Pull every line holding the word "Pnma" from the data below and copy it.

::::

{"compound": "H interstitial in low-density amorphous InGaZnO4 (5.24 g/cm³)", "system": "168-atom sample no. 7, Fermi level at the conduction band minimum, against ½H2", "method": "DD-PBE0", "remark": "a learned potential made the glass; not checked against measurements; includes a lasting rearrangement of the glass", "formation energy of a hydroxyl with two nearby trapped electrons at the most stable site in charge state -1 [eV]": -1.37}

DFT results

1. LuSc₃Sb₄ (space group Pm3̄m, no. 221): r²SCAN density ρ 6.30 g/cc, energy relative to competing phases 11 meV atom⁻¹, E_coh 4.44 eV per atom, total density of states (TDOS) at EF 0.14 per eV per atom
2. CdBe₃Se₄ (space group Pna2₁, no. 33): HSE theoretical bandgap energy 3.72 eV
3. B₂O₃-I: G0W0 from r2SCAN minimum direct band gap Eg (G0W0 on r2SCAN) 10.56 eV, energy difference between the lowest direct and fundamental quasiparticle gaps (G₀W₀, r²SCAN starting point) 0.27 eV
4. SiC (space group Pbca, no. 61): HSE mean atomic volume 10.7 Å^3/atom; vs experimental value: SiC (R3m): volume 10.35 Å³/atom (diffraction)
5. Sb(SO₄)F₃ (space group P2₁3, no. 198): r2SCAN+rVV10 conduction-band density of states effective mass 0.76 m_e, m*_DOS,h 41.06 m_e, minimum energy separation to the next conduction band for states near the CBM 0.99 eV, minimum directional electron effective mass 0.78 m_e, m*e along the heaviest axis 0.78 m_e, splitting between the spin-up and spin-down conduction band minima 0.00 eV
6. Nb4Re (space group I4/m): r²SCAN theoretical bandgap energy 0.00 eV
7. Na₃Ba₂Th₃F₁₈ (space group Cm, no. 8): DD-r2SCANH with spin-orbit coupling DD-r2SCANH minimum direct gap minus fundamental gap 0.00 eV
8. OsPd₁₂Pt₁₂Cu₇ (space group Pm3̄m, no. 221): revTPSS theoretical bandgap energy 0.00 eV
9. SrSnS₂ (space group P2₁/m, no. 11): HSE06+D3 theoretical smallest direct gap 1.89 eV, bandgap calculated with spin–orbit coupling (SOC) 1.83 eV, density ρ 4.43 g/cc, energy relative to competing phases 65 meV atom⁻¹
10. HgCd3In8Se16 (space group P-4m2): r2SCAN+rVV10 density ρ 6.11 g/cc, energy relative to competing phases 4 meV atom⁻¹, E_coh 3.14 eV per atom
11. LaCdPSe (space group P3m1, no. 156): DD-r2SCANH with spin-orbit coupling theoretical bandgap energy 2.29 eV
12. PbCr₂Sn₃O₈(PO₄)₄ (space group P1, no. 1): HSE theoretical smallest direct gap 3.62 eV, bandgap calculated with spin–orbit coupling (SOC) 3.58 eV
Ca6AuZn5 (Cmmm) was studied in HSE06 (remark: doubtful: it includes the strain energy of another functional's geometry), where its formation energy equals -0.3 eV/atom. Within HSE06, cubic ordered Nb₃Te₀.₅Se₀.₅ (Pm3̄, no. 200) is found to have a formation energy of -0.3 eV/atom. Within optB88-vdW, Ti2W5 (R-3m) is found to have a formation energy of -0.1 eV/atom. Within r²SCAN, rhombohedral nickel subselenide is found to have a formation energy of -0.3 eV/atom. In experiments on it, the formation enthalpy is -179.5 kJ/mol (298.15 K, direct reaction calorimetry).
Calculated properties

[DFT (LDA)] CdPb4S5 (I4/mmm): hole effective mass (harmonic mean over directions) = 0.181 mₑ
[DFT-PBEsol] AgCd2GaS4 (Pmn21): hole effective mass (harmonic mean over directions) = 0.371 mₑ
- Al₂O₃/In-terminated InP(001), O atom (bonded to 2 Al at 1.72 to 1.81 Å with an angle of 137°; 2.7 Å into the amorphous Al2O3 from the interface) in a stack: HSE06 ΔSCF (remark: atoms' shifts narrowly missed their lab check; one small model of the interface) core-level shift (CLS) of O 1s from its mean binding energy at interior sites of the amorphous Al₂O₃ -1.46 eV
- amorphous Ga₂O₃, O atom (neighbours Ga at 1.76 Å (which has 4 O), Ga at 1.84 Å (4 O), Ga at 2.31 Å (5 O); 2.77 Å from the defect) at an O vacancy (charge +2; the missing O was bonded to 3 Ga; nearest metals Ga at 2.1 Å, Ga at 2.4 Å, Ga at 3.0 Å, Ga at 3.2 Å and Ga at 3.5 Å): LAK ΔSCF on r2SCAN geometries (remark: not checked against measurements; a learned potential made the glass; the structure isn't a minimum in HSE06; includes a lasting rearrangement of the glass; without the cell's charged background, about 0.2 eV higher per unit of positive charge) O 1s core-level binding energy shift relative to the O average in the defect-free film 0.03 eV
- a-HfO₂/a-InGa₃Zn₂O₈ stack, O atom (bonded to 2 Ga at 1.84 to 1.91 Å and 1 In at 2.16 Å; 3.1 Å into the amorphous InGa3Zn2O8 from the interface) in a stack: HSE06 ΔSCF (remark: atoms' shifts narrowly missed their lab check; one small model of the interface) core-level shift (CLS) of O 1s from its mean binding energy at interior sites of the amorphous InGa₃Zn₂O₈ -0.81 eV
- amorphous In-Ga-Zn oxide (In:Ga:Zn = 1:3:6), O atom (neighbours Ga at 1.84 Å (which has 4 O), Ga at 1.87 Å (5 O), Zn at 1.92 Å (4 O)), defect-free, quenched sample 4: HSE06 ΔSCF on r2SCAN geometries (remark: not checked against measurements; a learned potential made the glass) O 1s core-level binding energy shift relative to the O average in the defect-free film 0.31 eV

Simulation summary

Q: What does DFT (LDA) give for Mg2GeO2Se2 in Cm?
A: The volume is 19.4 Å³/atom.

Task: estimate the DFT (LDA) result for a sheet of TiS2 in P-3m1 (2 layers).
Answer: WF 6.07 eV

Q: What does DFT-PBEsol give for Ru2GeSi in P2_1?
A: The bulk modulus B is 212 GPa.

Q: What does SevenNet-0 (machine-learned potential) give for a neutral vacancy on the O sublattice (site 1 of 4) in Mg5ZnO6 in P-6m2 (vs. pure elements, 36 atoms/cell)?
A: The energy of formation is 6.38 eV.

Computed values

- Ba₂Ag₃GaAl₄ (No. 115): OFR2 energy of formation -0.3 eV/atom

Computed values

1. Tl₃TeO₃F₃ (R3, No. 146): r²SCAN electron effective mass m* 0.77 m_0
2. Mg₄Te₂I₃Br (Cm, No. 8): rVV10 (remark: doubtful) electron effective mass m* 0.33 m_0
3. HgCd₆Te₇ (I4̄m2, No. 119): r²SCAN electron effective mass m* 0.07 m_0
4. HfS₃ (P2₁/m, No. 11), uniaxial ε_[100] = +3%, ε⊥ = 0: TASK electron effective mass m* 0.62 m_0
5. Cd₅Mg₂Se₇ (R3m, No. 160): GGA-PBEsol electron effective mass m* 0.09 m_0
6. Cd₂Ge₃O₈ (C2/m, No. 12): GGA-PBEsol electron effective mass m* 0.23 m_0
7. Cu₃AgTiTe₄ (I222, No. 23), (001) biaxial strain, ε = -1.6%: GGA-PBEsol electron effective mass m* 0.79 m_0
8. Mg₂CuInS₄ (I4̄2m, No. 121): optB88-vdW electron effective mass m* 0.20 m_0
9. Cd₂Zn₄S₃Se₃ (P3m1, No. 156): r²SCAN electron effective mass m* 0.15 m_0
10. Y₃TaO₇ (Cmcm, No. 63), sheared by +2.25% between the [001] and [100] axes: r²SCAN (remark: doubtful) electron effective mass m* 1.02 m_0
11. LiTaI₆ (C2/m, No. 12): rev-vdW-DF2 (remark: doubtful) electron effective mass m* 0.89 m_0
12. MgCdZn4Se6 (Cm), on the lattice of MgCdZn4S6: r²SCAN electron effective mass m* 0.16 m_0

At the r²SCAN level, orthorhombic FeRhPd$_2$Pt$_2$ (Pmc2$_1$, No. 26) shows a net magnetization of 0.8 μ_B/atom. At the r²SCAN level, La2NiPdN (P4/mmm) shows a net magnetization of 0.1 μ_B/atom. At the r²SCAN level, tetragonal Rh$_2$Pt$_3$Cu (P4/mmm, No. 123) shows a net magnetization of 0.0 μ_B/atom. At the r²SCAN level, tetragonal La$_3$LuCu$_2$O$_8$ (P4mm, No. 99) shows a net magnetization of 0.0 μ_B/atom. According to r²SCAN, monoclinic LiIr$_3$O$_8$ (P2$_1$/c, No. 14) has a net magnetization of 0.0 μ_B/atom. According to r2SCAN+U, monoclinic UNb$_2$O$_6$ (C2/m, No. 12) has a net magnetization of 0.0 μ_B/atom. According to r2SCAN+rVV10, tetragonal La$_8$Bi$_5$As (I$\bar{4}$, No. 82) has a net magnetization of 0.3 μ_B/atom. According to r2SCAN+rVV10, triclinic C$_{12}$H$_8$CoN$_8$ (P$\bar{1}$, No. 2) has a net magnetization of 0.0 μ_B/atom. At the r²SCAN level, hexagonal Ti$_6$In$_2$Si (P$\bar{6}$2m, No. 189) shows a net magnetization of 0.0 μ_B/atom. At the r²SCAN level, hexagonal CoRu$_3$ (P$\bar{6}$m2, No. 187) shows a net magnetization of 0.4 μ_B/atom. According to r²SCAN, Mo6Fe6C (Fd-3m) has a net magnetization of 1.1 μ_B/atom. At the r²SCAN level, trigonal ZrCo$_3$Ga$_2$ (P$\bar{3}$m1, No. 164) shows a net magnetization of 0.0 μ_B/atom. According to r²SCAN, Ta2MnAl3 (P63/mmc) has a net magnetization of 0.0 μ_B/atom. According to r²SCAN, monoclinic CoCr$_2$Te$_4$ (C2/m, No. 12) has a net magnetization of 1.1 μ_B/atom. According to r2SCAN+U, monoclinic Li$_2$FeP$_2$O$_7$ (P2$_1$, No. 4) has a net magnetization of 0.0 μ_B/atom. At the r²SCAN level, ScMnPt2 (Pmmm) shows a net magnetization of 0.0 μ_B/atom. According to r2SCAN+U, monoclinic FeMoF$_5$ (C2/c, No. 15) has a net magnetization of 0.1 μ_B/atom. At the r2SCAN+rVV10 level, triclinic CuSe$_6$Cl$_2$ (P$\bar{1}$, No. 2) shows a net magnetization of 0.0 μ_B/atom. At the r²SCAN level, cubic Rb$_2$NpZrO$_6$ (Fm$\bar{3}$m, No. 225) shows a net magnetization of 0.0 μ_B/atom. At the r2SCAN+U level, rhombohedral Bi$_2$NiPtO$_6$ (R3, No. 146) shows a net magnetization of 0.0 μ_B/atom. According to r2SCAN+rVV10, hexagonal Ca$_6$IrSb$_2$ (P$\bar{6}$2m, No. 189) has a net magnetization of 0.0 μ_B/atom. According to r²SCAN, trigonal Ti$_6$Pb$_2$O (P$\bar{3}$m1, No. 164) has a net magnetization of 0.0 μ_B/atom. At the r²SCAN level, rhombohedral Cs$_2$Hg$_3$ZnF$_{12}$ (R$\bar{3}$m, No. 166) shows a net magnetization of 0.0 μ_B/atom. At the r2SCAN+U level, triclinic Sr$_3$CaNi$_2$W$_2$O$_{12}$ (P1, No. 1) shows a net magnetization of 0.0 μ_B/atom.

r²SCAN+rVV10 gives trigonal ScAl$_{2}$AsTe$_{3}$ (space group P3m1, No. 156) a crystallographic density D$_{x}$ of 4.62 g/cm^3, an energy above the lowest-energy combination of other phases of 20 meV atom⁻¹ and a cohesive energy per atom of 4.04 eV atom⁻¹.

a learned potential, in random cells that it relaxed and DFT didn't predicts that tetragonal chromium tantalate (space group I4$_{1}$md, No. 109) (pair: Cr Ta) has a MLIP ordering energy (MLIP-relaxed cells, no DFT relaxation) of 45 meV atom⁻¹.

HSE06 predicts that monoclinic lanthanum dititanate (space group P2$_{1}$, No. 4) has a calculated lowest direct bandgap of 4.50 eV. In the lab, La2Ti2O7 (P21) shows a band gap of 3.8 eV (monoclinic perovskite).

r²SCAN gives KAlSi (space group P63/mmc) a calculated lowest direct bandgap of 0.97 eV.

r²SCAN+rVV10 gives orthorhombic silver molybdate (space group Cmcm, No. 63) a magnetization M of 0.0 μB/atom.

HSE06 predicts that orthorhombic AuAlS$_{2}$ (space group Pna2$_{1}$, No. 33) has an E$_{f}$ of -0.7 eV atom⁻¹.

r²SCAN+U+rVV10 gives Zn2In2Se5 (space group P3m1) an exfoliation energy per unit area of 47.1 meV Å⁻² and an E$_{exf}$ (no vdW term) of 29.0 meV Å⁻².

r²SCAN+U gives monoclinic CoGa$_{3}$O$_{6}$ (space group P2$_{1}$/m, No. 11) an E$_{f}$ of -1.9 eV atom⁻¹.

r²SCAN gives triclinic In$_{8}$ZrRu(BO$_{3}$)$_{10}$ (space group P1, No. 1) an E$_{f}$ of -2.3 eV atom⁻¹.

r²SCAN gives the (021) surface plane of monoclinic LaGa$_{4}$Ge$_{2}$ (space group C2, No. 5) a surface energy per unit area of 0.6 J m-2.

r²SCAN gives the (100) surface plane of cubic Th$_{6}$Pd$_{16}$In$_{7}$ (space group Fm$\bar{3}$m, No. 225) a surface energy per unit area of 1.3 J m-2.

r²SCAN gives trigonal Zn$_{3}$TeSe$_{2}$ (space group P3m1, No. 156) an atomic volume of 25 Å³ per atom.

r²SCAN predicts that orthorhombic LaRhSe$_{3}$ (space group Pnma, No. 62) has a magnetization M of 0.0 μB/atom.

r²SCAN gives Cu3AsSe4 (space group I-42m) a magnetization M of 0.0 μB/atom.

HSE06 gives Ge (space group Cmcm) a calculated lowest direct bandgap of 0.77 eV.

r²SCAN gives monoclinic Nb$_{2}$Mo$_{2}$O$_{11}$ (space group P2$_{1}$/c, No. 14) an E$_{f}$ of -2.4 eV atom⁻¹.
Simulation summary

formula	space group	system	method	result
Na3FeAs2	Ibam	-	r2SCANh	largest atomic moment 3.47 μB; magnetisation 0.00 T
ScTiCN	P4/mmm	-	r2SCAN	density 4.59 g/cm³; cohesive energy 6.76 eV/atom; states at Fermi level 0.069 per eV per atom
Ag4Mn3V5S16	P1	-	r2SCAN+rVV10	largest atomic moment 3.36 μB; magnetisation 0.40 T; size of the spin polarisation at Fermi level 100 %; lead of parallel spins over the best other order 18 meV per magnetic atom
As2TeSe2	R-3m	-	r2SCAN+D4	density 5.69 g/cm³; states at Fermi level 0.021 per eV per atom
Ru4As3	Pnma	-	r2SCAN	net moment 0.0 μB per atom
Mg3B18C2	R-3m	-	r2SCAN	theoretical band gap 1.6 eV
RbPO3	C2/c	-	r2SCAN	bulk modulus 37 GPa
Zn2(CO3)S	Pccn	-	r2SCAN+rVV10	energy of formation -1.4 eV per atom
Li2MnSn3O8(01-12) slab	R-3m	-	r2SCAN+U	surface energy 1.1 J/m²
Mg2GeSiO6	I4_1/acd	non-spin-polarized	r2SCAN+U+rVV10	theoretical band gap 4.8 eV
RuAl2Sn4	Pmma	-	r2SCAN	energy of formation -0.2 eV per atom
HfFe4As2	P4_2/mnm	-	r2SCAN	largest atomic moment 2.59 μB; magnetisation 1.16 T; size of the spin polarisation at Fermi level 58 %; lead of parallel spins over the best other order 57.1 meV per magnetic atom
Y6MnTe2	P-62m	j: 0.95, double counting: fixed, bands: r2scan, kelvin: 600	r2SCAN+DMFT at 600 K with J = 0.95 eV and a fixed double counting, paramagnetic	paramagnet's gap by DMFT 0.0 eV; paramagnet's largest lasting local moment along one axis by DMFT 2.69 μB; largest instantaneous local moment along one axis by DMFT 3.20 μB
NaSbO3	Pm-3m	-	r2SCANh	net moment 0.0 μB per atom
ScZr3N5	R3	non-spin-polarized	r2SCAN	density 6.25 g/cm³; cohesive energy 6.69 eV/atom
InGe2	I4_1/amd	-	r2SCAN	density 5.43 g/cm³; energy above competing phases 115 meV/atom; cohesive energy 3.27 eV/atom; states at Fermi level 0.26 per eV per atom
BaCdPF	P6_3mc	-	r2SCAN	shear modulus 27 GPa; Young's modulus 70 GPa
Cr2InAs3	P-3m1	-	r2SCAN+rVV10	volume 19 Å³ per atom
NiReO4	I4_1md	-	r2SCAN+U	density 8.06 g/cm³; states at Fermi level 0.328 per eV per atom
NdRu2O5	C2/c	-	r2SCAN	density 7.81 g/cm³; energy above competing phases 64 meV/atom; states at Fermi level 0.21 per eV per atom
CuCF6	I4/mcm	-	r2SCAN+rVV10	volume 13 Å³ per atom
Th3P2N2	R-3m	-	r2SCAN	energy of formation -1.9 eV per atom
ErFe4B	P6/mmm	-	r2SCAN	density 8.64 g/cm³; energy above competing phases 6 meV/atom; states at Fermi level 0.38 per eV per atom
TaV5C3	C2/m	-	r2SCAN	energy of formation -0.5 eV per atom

::::

## [Answer section]
r²SCAN predicts that orthorhombic LaRhSe$_{3}$ (space group Pnma, No. 62) has a magnetization M of 0.0 μB/atom.
Ru4As3	Pnma	-	r2SCAN	net moment 0.0 μB per atom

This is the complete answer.